--- READING PASSAGE ---

We had met two German guys along the way today and they had mentioned a campsite 3km outside of Ribadasella and we planned to make it there by nightfall. They told us how difficult it had been for them to find a bed in an Albergue at the end of a long day of walking and sometimes they would have to keep hiking until the next village or two to find one. It made us feel really glad to have our tent with us.

 Nowhere in town could we buy anything to eat except pinchos and we were sick of them, so we opted to go to a grocery store and buy fresh food instead, having salad tortilla wraps with fruit and juice for supper which felt like a good choice. We found a table outside a closed restaurant and decided to eat our dinner there but midway through dinner, the restaurant opened and we were told to leave immediately in a rather rude manner.
Nevertheless, our tent is up in a nice little campground. We've showered and I'm lying on my "mother of comfort" Big Agnes mattress which truly lives up to its name. 
Good night from the Camino.

Best thing in the backpack: 2 tea towels I threw in at the last moment to be used as shower towels. They double up as clavicle pads to reduce the pain from our pack straps. We both have one painful clavicle and placing a small towel under the shoulder strap works miracles!

---

- [TASK TO CARRY OUT]: In the Camino travel entry, how far outside of Ribadasella was the campsite that the two German guys had mentioned?

--- DATA UNDER STUDY ---

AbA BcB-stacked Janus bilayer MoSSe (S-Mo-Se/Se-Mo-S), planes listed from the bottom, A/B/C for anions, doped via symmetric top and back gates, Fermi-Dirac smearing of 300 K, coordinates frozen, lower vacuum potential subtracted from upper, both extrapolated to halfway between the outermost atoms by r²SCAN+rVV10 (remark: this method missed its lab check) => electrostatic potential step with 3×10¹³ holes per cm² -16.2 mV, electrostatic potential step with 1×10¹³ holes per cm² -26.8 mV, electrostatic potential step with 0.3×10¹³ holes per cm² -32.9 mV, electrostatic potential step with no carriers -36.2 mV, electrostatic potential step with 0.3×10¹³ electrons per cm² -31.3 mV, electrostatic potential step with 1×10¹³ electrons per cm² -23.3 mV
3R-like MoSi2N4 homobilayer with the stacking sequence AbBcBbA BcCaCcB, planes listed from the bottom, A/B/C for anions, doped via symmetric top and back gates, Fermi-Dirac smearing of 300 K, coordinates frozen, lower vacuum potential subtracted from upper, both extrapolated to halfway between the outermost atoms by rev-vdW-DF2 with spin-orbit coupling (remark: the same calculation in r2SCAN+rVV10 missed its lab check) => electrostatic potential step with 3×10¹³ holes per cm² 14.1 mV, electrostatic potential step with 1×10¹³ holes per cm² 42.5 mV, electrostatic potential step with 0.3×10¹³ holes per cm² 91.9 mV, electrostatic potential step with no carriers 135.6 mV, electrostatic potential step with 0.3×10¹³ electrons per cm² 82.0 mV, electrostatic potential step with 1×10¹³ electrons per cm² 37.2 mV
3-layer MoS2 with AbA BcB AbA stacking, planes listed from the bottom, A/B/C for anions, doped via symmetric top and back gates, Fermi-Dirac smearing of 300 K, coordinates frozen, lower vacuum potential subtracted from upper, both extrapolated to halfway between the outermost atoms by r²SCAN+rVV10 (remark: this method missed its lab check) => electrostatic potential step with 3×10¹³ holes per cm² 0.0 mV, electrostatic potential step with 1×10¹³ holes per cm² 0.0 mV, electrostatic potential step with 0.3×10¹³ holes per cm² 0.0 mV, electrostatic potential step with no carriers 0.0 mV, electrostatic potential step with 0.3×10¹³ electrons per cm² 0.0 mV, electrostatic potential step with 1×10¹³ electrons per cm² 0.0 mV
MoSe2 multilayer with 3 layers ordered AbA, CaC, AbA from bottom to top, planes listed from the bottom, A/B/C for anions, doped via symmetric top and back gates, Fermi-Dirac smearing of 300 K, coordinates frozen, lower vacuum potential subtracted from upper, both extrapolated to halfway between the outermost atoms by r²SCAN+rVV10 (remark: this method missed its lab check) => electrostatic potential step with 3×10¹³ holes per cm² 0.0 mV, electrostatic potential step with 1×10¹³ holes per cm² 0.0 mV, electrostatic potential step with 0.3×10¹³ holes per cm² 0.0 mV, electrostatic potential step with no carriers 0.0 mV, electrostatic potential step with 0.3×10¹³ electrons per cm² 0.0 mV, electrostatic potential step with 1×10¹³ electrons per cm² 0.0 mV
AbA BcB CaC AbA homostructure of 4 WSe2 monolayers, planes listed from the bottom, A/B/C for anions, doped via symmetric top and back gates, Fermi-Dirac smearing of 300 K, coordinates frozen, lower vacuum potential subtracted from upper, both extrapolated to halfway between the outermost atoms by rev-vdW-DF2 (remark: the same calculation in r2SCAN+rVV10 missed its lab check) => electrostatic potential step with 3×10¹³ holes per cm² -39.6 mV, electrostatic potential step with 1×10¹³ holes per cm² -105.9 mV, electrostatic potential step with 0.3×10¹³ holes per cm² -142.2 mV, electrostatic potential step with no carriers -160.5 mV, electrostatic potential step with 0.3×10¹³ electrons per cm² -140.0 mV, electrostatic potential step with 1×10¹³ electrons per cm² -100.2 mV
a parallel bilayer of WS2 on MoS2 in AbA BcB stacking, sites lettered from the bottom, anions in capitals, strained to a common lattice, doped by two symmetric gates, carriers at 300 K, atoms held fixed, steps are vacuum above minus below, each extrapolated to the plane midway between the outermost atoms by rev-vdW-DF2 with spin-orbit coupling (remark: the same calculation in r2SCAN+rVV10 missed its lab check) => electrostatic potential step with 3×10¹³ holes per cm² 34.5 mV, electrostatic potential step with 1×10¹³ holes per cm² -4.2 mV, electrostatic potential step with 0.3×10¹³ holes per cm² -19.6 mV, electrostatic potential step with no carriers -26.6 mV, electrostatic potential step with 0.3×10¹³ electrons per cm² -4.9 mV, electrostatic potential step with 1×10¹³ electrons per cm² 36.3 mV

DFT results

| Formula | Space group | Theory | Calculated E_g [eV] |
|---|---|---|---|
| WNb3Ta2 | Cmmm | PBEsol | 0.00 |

---

- [ANSWER BOX]: 3km